Features
Spotlight: Going Mainstream
By John Fontana Tue, Feb 02, 2010
Arguably the biggest prediction for 2010 around Open Source and Linux is that most end-users won’t talk about it or even think about it. But that won’t be a death knell; it’s a coronation.
Experts say no more will Open Source and Linux be the scruffy-bearded outsider to dressed-up packaged software. Open Source is working its way into everything, functioning behind the scenes as the brains for new client access devices such as smartphones, new applications built off existing open source technology and service-based applications that live in the cloud. The focus is function and not the underlying technology.
Perhaps Mike Olson, Sleepy Cat founder and now Cloudera CEO, said it best when he told Network World, “At Sleepy Cat, we were proud to be an Open Source company. At Cloudera, I think of us as an enterprise software company that happens to be built on open source software.”
In addition, governments and other IT organizations in 2010 will validate Open Source through adoption-based on set policies and begin to bring it through the front door based on feature and functionality needs, rather than sneaking it in the backdoor.

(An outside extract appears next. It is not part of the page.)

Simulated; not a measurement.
{"formula": "Nb2O5", "space_group": "C2/m", "property": "band gap's change with temperature", "method": {"name": "the non-adiabatic theory of Allen, Heine and Cardona, with r²SCAN's electrons and harmonic phonons from displaced atoms in a supercell, and a learned potential's thermal expansion", "program": "VASP 6.6.1, with our DFT code for the Born charges, the electronic permittivity and the expansion's effect on the gap; UPET 0.3.1 for the learned potentials; phonopy 4.13.0 to test the phonons; and our own scripts for the force constants, the longest polar waves, Fröhlich's estimate and the expansion", "known_error": "In our tests on tetrahedral group IV, III–V and II–VI semiconductors, 12 slopes near 300 K were typically 12% off measurement, mostly too gentle, and 15 zero-point shifts 40% off (most against the values in Miglio et al., arXiv:2011.12765), mostly too large in size, but other crystals may err far more: in LiH the method missed nearly all of the gap's measured fall from 0 to 300 K."}, "notes": ["The thermal expansion is by the quasi-harmonic approximation to first order, in the learned potential PET-OMAD, on a structure that the potential relaxed and DFT didn't. Its strains are put on the cell that is given, and DFT gives their effect on the gap.", "Such potentials' expansions are typically 10 to 20% off measurement, and sometimes far more, and they often err on which axis expands more.", "The phonons were calculated in one supercell, of 168 atoms and with one wave vector for its electrons, and interpolated to a mesh of 20×20×20, with a correction for longer polar waves.", "A broadening of the levels by 20 meV leaves the polar phonons' part of the slope unsure by about 20%, and usually too steep.", "Each shift, and each change of the cell, is from the static crystal, whose atoms are at rest. A band edge's shift is positive upward in energy. The edges' wave vectors are the ground state's, and a real or warm crystal may order its valleys otherwise. Excitons, spin–orbit coupling and the phonons' anharmonicity are left out.", "Fröhlich's binding, αħω, is what the field of the polar phonons alone would give a carrier at its band edge, and is only for comparison. Its mass is the square of the mean of √m over directions and over the edge's bands, a polar phonon's energy from the edge.", "A band edge's k is in the reciprocal vectors of the cell that is given.", "The remaining notes are on the crystal's structure and ground state.", "The gap in r²SCAN is typically 20 to 30% too narrow, by our tests."], "caution": "Some of these results are doubtful; see the notes after them.", "values": {"slope_at_300_K_meV_per_K": null, "zero_point_shift_meV": null, "shift_at_300_K_meV": null}, "structure": {"cell": {"a": 12.895, "b": 3.824, "c": 3.983, "beta": 90.7}, "sites": [["Nb", "4i", 0.1463, 0, 0.0664], ["O", "2a", 0, 0, 0], ["O", "4i", 0.1487, 0, 0.512], ["O", "4i", 0.3152, 0, 0.996]], "relaxed_in": "r²SCAN", "starting_structure": "a calculated one from the Materials Project"}, "ground_state": {"method": "r²SCAN", "program": "our DFT code", "energy_above_hull_meV_per_atom": 8, "band_gap_eV": 2.73, "magnetic_order": "none"}, "notes_on_the_results": {"notes": ["No value is given.", "In r²SCAN a phonon branch is imaginary or nearly so between the wave vectors that were calculated.", "Either the crystal is close to a distortion or the interpolation fails, and harmonic averages can't be trusted.", "The run's numbers follow all the same, and may be far off.", "Relaxed again for the vibrations, in the same cell, the atoms move by up to 0.01 Å.", "At a fixed lattice, zero-point motion moves the valence edge (at the zone-boundary point k = (0.5, 0.5, −0.5)) by +287 meV and the conduction edge (at the zone-boundary point k = (1, 0, 0)) by −137, and so the gap by −424.", "At 300 K these are +335, −118 and −453 meV.", "For comparison, the long-range field of polar phonons alone would bind a hole by 317 meV (α = 3.6, with ⟨√m⟩² = 2.9 electron masses), and an electron by 158 meV (α = 1.8, with ⟨√m⟩² = 0.74 electron masses).", "That is Fröhlich's αħω, with ε∞ = 4.7, ε₀ = 21.2 and a mean polar phonon of 89 meV.", "The phonons' mean energy is 47 meV.", "The atoms' root mean square displacements along one axis at 0 and 300 K are, in pm: O 6.0 and 9.7; Nb 3.2 and 6.5.", "The expansion changes the volume by +0.35% at 0 K and +0.28% at 300 K, by which temperature it has changed a by +0.35%, b by +0.39% and c by −0.45%.", "That would move the gap by −39 meV at 0 K and −68 meV at 300 K, with a slope of −0.146 meV/K.", "A second learned potential, PET-MAD, gives its own expansion, likewise of a structure that it relaxed, which moves the gap by −37 meV at 0 K and −55 meV at 300 K, with a slope of −0.098 meV/K.", "In all, the gap lies −464 meV from the static crystal's at 0 K, and −521 meV at 300 K.", "Near 300 K it changes by −0.385 meV/K: −0.239 by vibrations and −0.146 by expansion.", "With the static gap of 2.73 eV in r²SCAN, that leaves 2.21 eV at 300 K.", "None of these shifts is settled.", "Halving that mesh moves the shifts at 0 and 300 K by 15 and 12 meV, and the slope by 0.00 meV/K.", "Some phonons come out imaginary or next to zero from the interpolation, and the imaginary ones are left out.", "In a first supercell, of 112 atoms, a phonon branch came out imaginary or nearly so between the calculated wave vectors, so the run was repeated in one of 168 atoms, whose result this is.", "In the first supercell the gap's shifts at a fixed lattice, at 0 and 300 K, were −428 and −514 meV, with a slope of −0.435 meV/K, and may be far off.", "In VASP's runs for the vibrations, the gap between the wave vectors of the ground state's edges is 2.69 eV before any shift.", "The remaining notes are on the crystal's structure and ground state.", "The crystal lies 8 meV per atom above another structure of this formula, a measured one (COD 1528678) in space group C2/c."]}, "run_times": {"this_property": ["Our DFT code, r²SCAN single point, 8 runs (7 atoms): from 4 s (100 k-points) to 9 s (400 k-points) on 4 vCPUs (AMD EPYC), summing to 57 s.", "Our DFT code, r²SCAN DFPT permittivity and Born charges with their ground state (7 atoms, 100 k-points, 100-point k-mesh for the density and further k-points of its own for the field's response): 14 s on 16 vCPUs (AMD EPYC).", "The learned potential PET-OMAD, relaxation, and quasi-harmonic phonons in supercells (7-atom unit cell): 61 s on 4 vCPUs (AMD EPYC).", "Our DFT code, r²SCAN single point with band energies, 10 runs (7 atoms, 100 k-points): from 5 s to 7 s (both of those: bands at 74 k-points) on 4 vCPUs (AMD EPYC), summing to 57 s.", "The learned potential PET-MAD, relaxation, and quasi-harmonic phonons in supercells (7-atom unit cell): 87 s on 4 vCPUs (AMD EPYC)."]}}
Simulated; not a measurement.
{"formula": "Y2Rh2Sn3", "space_group": "C2/m", "property": "relaxed structure and formation energy", "method": {"name": "r²SCAN", "program": "dft", "known_error": "On alloys and other crystals with few anions or none in our tests, it missed measured formation enthalpies by 0.05 eV per atom and volumes by 1.5% on average. Its competing phases and elements may have used any of our builds. Put on one zero, their energies agreed within 0.13 meV per atom in nine of ten, but about one magnetic run in fifty ended in another state."}, "notes": ["A learned potential took the relaxation's first steps, and DFT finished it. No distortion of lower symmetry was looked for, except any that an order of spins or orbitals brings, so the crystal may be unstable against one.", "The values with spin–orbit coupling rest on a further run, with no atom moved. All the others leave it out.", "The hull is built from a list of measured and predicted phases of these elements, in the same method. Most of those were relaxed by a learned potential and then loosely by DFT, which in a few left the potential's cell as it was.", "In our tests the cohesive energies of 22 transition metals missed by 0.4 eV per atom on average, and a compound carries its elements' errors in proportion.", "The states at the Fermi level are averaged over about 0.1 eV.", "A label such as Sn1 counts that element's sites, in the structure's order.", "The formation energy is relative to hcp Y (ferromagnetic in r²SCAN, unlike the real metal; the moments lower that metal by about 40 meV per Y atom), fcc Rh and grey Sn.", "Our list of phases has no other structure of this formula, so none was compared.", "r²SCAN puts grey tin, the reference for Sn, about 0.1 eV per atom too far below white tin, the metal (against the real difference in Mehl et al., arXiv:2010.07168). So a metal's formation energy can be about 0.1 eV too high for each Sn atom, as our fit to measured intermetallics also finds, with a wide scatter. That changes its energy above the hull only where elemental Sn is a competing phase."], "values": {"formation_energy_eV_per_atom": -0.775, "energy_above_hull_meV_per_atom": 73, "cohesive_energy_eV_per_atom": 4.9, "band_gap_eV": 0.0, "states_at_fermi_level_per_eV_per_atom": 0.56, "unenhanced_sommerfeld_coefficient_mJ_per_K2_per_mol_of_atoms": 1.33, "density_g_per_cm3": 8.11, "volume_Å3_per_atom": 21.63, "magnetic_order": "none", "formation_energy_with_spin_orbit_eV_per_atom": -0.773, "band_gap_with_spin_orbit_eV": 0.0, "states_at_fermi_level_with_spin_orbit_per_eV_per_atom": 0.57, "dimensions_of_bonding": 3, "is_polar": false, "nearest_neighbours_Å": {"Rh–Sn": 2.68, "Y–Rh": 3.04}, "neighbours": {"Y": "4 Rh (1 at 3.04, 1 at 3.09 and 2 at 3.11 Å), 8 Sn at 3.24 to 3.51 Å and 2 Y at 3.58 Å", "Rh": "5 Sn (1 at 2.68, 2 at 2.72 and 2 at 2.81 Å) and 4 Y (1 at 3.04, 1 at 3.09 and 2 at 3.11 Å)", "Sn1": "4 Rh at 2.72 Å, 2 Sn at 3.00 Å and 6 Y (4 at 3.36 and 2 at 3.37 Å)", "Sn2": "3 Rh (1 at 2.68 and 2 at 2.81 Å), 4 Sn (1 at 3.00, 1 at 3.01 and 2 at 3.25 Å) and 5 Y (2 at 3.24, 2 at 3.48 and 1 at 3.51 Å)"}, "shortest_distances_of_other_pairs_Å": {"Rh–Rh": 3.3}, "lowest_mixture_of_other_formulas": [{"formula": "Y2Rh3Sn5", "space_group": "Cmc2_1", "share_of_atoms": 0.476, "formation_energy_eV_per_atom": -0.755, "structure_is_from": "the Materials Project"}, {"formula": "YRhSn", "space_group": "P-62m", "share_of_atoms": 0.429, "formation_energy_eV_per_atom": -0.951, "structure_is_from": "the Materials Project"}, {"formula": "YSn", "space_group": "Cmcm", "share_of_atoms": 0.095, "formation_energy_eV_per_atom": -0.853, "structure_is_by_analogy": true}], "energy_above_that_mixture_meV_per_atom": 73}, "structure": {"cell": {"a": 10.556, "b": 4.312, "c": 7.28, "beta": 113.96}, "sites": [["Y", "4i", 0.3496, 0, 0.2042], ["Rh", "4i", 0.3601, 0, 0.7868], ["Sn", "2a", 0, 0, 0], ["Sn", "4i", 0.1256, 0, 0.4514]], "relaxed_in": "r²SCAN", "before_relaxation": {"source": "a calculated one from the Alexandria database", "space_group": "C2/m", "cell": {"a": 10.595, "b": 4.338, "c": 7.331, "beta": 113.87}, "sites": [["Y", "4i", 0.3491, 0, 0.2039], ["Rh", "4i", 0.3601, 0, 0.7886], ["Sn", "2a", 0, 0, 0], ["Sn", "4i", 0.1251, 0, 0.4517]]}}, "notes_on_the_results": {"notes": ["No lower state came from starting with parallel or opposed spins."]}, "run_times": {"relaxation_and_ground_state": ["The learned potential PET-MAD, first guess at the structure, which DFT may not use (7 atoms): 9 s on 4 vCPUs (Intel Xeon).", "r²SCAN single point, 8 runs (7 atoms): from 8 s (240 k-points, light settings) to 24 s (240 k-points, spin-polarised, light settings) on 4 vCPUs (AMD EPYC), summing to 1.9 min.", "r²SCAN single point, 5 runs: from 10 s (7 atoms, 672 k-points) to 22 s (14 atoms, 120 k-points, spin-polarised, light settings) on 16 vCPUs (AMD EPYC), summing to 72 s.", "r²SCAN relaxation (7 atoms, 240 k-points, 7 steps): 11 s on 16 vCPUs (AMD EPYC).", "r²SCAN single point with band energies (7 atoms, 288 k-points, bands at 424 k-points): 10 s on 16 vCPUs (AMD EPYC).", "r²SCAN single point with density of states (7 atoms, 135 k-points, 1,080-point k-mesh for the density of states): 7 s on 16 vCPUs (AMD EPYC).", "r²SCAN+SOC single point with density of states (7 atoms, 135 k-points, 1,080-point k-mesh for the density of states): 31 s on 16 vCPUs (AMD EPYC).", "Together these used 43 vCPU-minutes."]}}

It is that recognition of the capabilities rather than the development model that contributed to IDC leaving out the term “open source” when it discussed the technology as part of its predictions for 2010.
“I think the reason why is that open source has become a standard part of the industry and it’s not necessarily something we raise an eyebrow toward,” says Al Gillen, program vice president for system software at IDC. “The larger trends that are happening now are in part, or in a significant way, being assisted, driven or enabled by open source. Open source under the covers is very much a component of what we are predicting to happen in 2010.” Gillen says that fact is most prominent in cloud computing.
“For anybody building a cloud service that is not a derivative of an existing installed application, there is a pretty good probability that Linux and/or Open Source components are going to be part of the stack that gets deployed in that cloud. Today you don’t have any other options. You can’t build a Windows cloud.”
Microsoft in February will crank up billings for its Azure cloud platform, but the big push there is to rally developers to build the apps that people will want to consume or can’t live without.